India: the rapist’s veto?

Vanya Bhargav explores why Indian women are less free to express themselves through dress than Indian men.

We all like to wear clothes which make us feel comfortable. Attire is about more than comfort though, it is an important means by which people express their distinctive identities.

Most societies do not however have absolute freedom of attire in all contexts. Whilst the belief in the freedom for individuals to wear whatever they like in the privacy of their homes is perhaps uncontroversial, many people have more complicated views regarding attire in public. Indeed, most people would consider it inappropriate to wear bikinis or swimming trunks to a restaurant or workplace and in places other than specified areas such as beaches, swimming pools or saunas.

Freedom of attire is therefore often limited not only by law but by social norms, or informal understandings between members of a society regarding appropriate group conduct. Some restrictions imposed by social norms on freedom of attire are understandable. The attempt by one section of a plural society to impose its norms on another however entails a serious and illegitimate threat to the latter’s freedom of expression.

The norms about women’s dress in India have changed considerably in the last fifty years, when the belief which considers it inappropriate for Indian women to wear western clothes or show skin was more widespread. This started to be challenged in the late colonial era by a minority of élite Indian women who adopted western clothing and by the 1950s and 1960s many more urban Indian women had started to wear trousers. Today, more and more women in urban and even semi-urban India choose to wear jeans, tops and skirts. No longer are women who show part of their arms, legs or backs considered ‘immodest’. In the last fifty years, older social norms that held that Indian women should only wear Indian clothes have been consistently challenged, with norms that accept western clothes or showing skin now existing side by side. There are however repeated attempts to impose conservative norms regarding women’s attire on all Indian women. These conservative norms have never gained legal status and yet women are frequently policed to pressurise their adherence to them, limiting their freedom of expression.

Sections of Indian society that propagate such norms of modesty in women’s dress often label women who don’t adhere as ‘shameless’ and as flouting the honour of their family and community. Harsh judgement and pressure from their families has even led Indian sportswomen, whose professional attire inevitably reveals skin, to wear attire that is ‘less revealing’. The 2005 fatwa against former world number one doubles tennis player Sania Mirza is just one of many examples in which freedom of dress was curbed in the name of community honour. This policing of women’s attire acts as a means to patriarchal control and subjugation of free expression.

Indian tennis player Sania Mirza at the Citi Open Tennis Finals 2011, by Keith Allison. (Creative Commons Attribution) Image link: http://bit.ly/2jWX8ps

Another frequent excuse used for curtailing women’s freedom of attire is that it is for their own safety. This is most evident in discriminatory dress codes which continue to be imposed on female students by numerous colleges and universities across India despite being banned by the University Grants Commission, India’s regulatory body for higher education. Some colleges have variously advised against or prohibited the wearing of leggings, shorts, tight pants, or sleeveless shirts. Some have insisted that women wear the Indian salwar-kameez and pin their dupatta, the long scarf  which is the symbol of modesty in India, properly across their chest, sometimes even dangerously over laboratory coats. In 2016, one women’s college in Delhi still carried out checks on length of clothes and the neck-line to ensure that students did not ‘expose’ themselves in the presence of male cafeteria staff.

*EXERCISE:* Which garments does the article on women's dress in India say some colleges have advised against or prohibited? List all four.

*RAW DATA:*
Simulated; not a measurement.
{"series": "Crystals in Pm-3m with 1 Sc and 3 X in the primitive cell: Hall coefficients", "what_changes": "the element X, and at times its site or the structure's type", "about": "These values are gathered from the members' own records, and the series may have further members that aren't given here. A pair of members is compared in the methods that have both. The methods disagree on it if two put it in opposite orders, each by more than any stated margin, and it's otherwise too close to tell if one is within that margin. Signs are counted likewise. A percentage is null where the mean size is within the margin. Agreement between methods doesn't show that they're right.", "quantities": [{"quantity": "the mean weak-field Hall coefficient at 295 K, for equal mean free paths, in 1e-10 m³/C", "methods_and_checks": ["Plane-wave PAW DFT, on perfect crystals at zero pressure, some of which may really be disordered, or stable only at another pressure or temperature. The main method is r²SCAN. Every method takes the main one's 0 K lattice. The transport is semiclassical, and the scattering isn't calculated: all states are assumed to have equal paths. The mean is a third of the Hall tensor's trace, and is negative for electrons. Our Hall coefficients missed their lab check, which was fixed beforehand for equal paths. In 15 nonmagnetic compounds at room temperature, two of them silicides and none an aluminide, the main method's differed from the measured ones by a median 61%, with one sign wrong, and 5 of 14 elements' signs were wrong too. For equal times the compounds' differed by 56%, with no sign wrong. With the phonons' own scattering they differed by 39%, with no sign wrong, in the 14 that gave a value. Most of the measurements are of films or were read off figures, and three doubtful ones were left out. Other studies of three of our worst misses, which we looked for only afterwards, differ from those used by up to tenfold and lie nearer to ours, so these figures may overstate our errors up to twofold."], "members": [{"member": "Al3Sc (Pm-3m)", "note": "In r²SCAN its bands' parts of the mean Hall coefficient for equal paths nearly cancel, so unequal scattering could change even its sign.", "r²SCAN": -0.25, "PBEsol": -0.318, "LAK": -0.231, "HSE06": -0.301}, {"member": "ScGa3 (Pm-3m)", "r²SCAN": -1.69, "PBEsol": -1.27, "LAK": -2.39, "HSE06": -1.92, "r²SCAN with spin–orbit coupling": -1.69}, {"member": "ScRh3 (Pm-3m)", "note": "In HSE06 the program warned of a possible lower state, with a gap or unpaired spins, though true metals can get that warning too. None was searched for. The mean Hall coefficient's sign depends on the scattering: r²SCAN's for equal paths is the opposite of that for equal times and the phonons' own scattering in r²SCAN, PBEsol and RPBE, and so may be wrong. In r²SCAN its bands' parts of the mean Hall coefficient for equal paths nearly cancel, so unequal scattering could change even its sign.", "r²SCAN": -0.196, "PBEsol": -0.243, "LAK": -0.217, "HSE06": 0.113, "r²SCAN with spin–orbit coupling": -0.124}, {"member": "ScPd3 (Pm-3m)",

*EXPECTED OUTPUT:* Leggings, shorts, tight pants, and sleeveless shirts.